Little diversity in wealth management
The amount of money women and minority owned firms manage among wealth managers is barely more than one percent, even though multiple studies say performance is color blind.
The House Financial Services Committee held a hearing entitled: Diverse Asset Managers: Challenges, Solutions and Opportunities for Inclusion
In the hearing, some startling statistics were introduced about the lack of women and minority owned firms controlling any significant assets.
“In fact, according to a report by Harvard Business School and Bella Research group entitled ‘Diversifying Investment,’ majority diverse owned firms represent less than one percent of assets under management across four assets classes: mutual funds, hedge funds, private equity and real estate. Yet, empirical research shows there is no statistical difference in performance between diverse owned firms and their peers,” said Joyce Beatty, a Democrat from Ohio, during her opening statement.
The study to which Beatty referred was commissioned by the Knight Foundation, a multi-hundred million dollar non-profit dedicated to “fostering informed and engaged communities.”
Juan Martinez is the Vice President/Chief Executive Officer and Treasurer of the Knight Foundation, and during his opening remarks, he expanded on the findings.
“Among the studies major findings were that women and diverse owned firms, managed a very small percentage - about 1.3% of assets managed by US based firms - with their medium fund size typically smaller than non-diverse peers.” Martinez said in his opening statement. “Bella found no statistical differences in performance either, and, certain investors, like public funds, represented a proportionally larger investment in diversity owned firms.”
John Rogers is Chairman, CEO and Chief Investment Officer, at Ariel Investments, which is one of the biggest African American-led investment firms. He echoed the findings presented by Martinez.
“There is no shortage of high-performing diverse-owned firms. Vista Equity Partners is one of the best performing private equity funds in recent years.” Rogers said. “Brown Capital was named Morningstar Manager of the Year in 2015. And our Ariel Fund is the top performing fund in its category since the financial crisis. Yet, when compared to the largest asset management firms, we are essentially rounding errors.”
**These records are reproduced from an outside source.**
Simulation summary

K2CuP in Cmcm by r²SCAN → electronic dielectric permittivity ε_el (r2SCAN meta-GGA) 5.72
cubic Mg₄Nb₆O₁₉ in I23 by HSE06 → theoretical lowest direct bandgap 3.84 eV
orthorhombic Zr₃Pd₄Si₄ in Immm by phonons alone in r2SCAN, at 300 K → r2SCAN electron mean free path at 300 K, including any spin-orbit correction 16.4 nm, intrinsic (phonon-limited) resistivity ρ at 300 K 47.36 μΩ·cm
trigonal Li₂CeAs₂ in P3̄m1 by HSE06 → theoretical band-gap energy 1.19 eV
monoclinic Ca₂TaMoO₆ in P2₁/m by r2SCAN+U → net magnetic moment μ 0.00 μ_B/atom
orthorhombic Sn₃Se₄ in Pbam by HSE06 → theoretical band-gap energy 0.47 eV
tetragonal Ag₂ZnSnS₄ in I4̄2m by HSE06 → net magnetic moment μ 0.00 μ_B/atom
tetragonal Zn₃Mn₉O₁₆ in P4̄m2 by r²SCAN → mean atomic volume 10.8 Å^3/atom
ZnMn2S4 in Fd-3m by r²SCAN → largest site-resolved magnetic moment 3.83 μ_B, saturation magnetization 0.72 T, absolute DOS spin polarization at E_F 100 %, magnetic energy difference ΔE = E_other − E_FM (lowest-energy other order) 7 meV per magnetic atom
trigonal Ta₆CN in P3̄1c by r2SCAN, intrinsic part, bands filled at 300 K → unconventional spin Hall conductivity (r²SCAN, spin polarisation along the spin flow) 104 ħ/e S/cm, spin Hall conductivity σ_SH from the r2SCAN meta-GGA -915 ħ/e S/cm
orthorhombic Cu₂GeTeS₂ in Imm2 by HSE06 → theoretical lowest direct bandgap 1.27 eV
orthorhombic CuGa₃P₂Se₂ in Fmm2 by r²SCAN → net magnetic moment μ 0.00 μ_B/atom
Simulation summary

According to HSE12s, Ti4Al3 (I4/mmm) (on the lattice of V4Al3) has a DOS near EF (about ±0.2 eV) of 0.677 states/eV per atom.

According to r²SCAN+D3(BJ), Y₂In₂S (R3̄m, no. 166) has a DOS near EF (about ±0.2 eV) of 0.572 states/eV per atom.

According to HSE06 hybrid DFT, Mo₃Rh₂Pt (P4/mmm, no. 123) (lattice parameters set to V₃Rh₂Pt values) has a DOS near EF (about ±0.2 eV) of 0.326 states/eV per atom.

According to GGA-PBEsol, ZrCo₂BSi (I4mm, no. 107) has a DOS near EF (about ±0.2 eV) of 0.523 states/eV per atom, a polycrystalline shear modulus in the Voigt-Reuss-Hill approximation of 138.4 GPa, an aggregate Young's modulus Y (VRH) of 344.5 GPa, an elastic stiffness constant C11 of 377.8 GPa, an elastic stiffness constant C12 of 158.8 GPa and an elastic stiffness constant C13 of 150.9 GPa.

At the SG4 level, La₂Cu₂GeSn (P6̄m2, no. 187) shows a DOS near EF (about ±0.2 eV) of 0.379 states/eV per atom.

At the optPBE-vdW level, La₂Pd₂PAsO₂ (P4mm, no. 99) shows a DOS near EF (about ±0.2 eV) of 0.414 states/eV per atom.

According to GGA-PBEsol, RuCuAl₄ (P3m1, no. 156) has a DOS near EF (about ±0.2 eV) of 0.546 states/eV per atom, a polycrystalline shear modulus in the Voigt-Reuss-Hill approximation of 64.35 GPa, an aggregate Young's modulus Y (VRH) of 162.9 GPa, an elastic stiffness constant C11 of 207.3 GPa, an elastic stiffness constant C12 of 70.23 GPa and an elastic stiffness constant C13 of 72.01 GPa.

At the GGA-PBEsol level, AgBi₃Se₆ (P1̄, no. 2) shows a DOS near EF (about ±0.2 eV) of 0.337 states/eV per atom, a polycrystalline shear modulus in the Voigt-Reuss-Hill approximation of 12.39 GPa, an aggregate Young's modulus Y (VRH) of 33.46 GPa, a Poisson's ratio νH in the Hill approximation of 0.350, a speed of sound (longitudinal, polycrystalline) of 2.679 km/s and a transverse wave speed cT in a polycrystalline solid of 1.286 km/s.

According to LAK, CsCl-type CoGa (-1% axial strain in the [001] direction) (remark: doubtful: the average over energy may be far from the value at the Fermi level itself, and can even change the other way) has a DOS near EF (about ±0.2 eV) of 0.586 states/eV per atom and a mean Fermi speed of 2.432 10⁵ m/s.

At the HISS level, Hf₂GaC (R3̄m, no. 166) (-1.5% axial strain in the [112̄0] direction) shows a DOS near EF (about ±0.2 eV) of 0.217 states/eV per atom, a mean Fermi speed of 6.903 10⁵ m/s, an E(ε) − E(0) of 3.251 meV atom⁻¹ and a uniaxial stress (+ tensile, − compressive) of -4.315 GPa.

According to HSE06 hybrid DFT, MgCuZn (Imma, no. 74) has a DOS near EF (about ±0.2 eV) of 0.223 states/eV per atom.

At the SCAN level, Hf₃ZrC₄ (P4/mmm, no. 123) shows a DOS near EF (about ±0.2 eV) of 0.126 states/eV per atom.

According to MS2, Sc₂RuIn (P4/mmm, no. 123) (at p = 6 GPa) has a DOS near EF (about ±0.2 eV) of 0.343 states/eV per atom and a mean Fermi speed of 5.744 10⁵ m/s.

According to HISS, MnAu₄ (I4/m, no. 87) has a DOS near EF (about ±0.2 eV) of 0.233 states/eV per atom, a spin polarization P close to the Fermi level of -4.31 % and a maximum local spin moment of 4.629 Bohr magnetons. When it is measured, the ordered moment is 4.15 μB (for Mn, ordered alloy).

According to GGA-PBEsol, Nb3Ru4Ag (I4/mmm) has a DOS near EF (about ±0.2 eV) of 0.379 states/eV per atom, a polycrystalline shear modulus in the Voigt-Reuss-Hill approximation of 94.69 GPa, an aggregate Young's modulus Y (VRH) of 251.7 GPa, an elastic stiffness constant C11 of 392.5 GPa, an elastic stiffness constant C12 of 159.6 GPa and an elastic stiffness constant C13 of 192.3 GPa.

At the DFT-LDA level, SbAlPAs (Cc, no. 9) (lattice parameters set to TlAlPAs values) shows a DOS near EF (about ±0.2 eV) of 0.347 states/eV per atom.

He continued, “The financial services industry is well-served by dynamic leaders such as Eddie Brown, Mellody Hobson, Gilbert Garcia, and Robert Smith who are job creators, philanthropists, and important role models in our community.”
Garcia is the Managing Partner in Garcia Hamilton and Associates, another investment firm.
Both Martinez and another panelist, Angela Miller-May who is the Chief Investment Officer for the Chicago Teachers’ Pension Fund, both talked about how their organizations have increased diversity in the money their entities have managed.
Martinez said, “When we were asked in 2010 how much of our portfolio was investment by minority and women owned firms, we found that only seven and a half million dollars were being managed by one African American owned firm. That was, to say the least, a surprise. With the support of our board of trustees, we became intentional in searching out opportunities to invest with women and minority owned firms. Today, about thirty four percent - $790 million - is being managed by women and diverse owned firms.”
He said the totality of the endowment to be managed is $2.3 billion.
Ms. Miller-May stated, “Per Illinois pension code, an aspirational goal of not less than twenty percent of investment advisors shall be minorities, women, and persons with disabilities. We have far exceeded that goal by investing forty-four percent or $4.6 billion of total assets with minorities, women, and persons with disabilities.”
Miller-May said her fund manages $10.8 billion.
Sylvia Garcia is a Democrat from Texas and during her five-minute question and answer period, she asked Martinez, “What can we do to get other foundations and other private industry to see the light as you do.”
In his answer, he noted that part of the problem is that diverse firms underperform.
“I think there’s a misconception that comes from this idea of concessionary performance or underperformance: the belief that that exists, that it somehow would violate a trustee’s fiduciary responsibility to continue to ask for diversity,” Martinez said, “to the extent that we hold ourselves accountable to understand and educate ourselves that there is underperformance - or there is overperformance to be had - and then be transparent in our own data with each other, that would go a long way.”
Anthony Gonzalez is a Republican from Ohio, and during his question and answer period, he asked of Meridith Jones, another panelist, “What can be done to educate the industry about the incorrect biases toward the performance of women or minority owned asset managers?”
Jones is an investment researcher and writer, and she said that wealth management firms must be presented with this data “in a clear and cogent and quick manner.”
Jones noted that institutional investors, “are bombarded with information all the time so making sure that they have this information at their fingertips is critical.”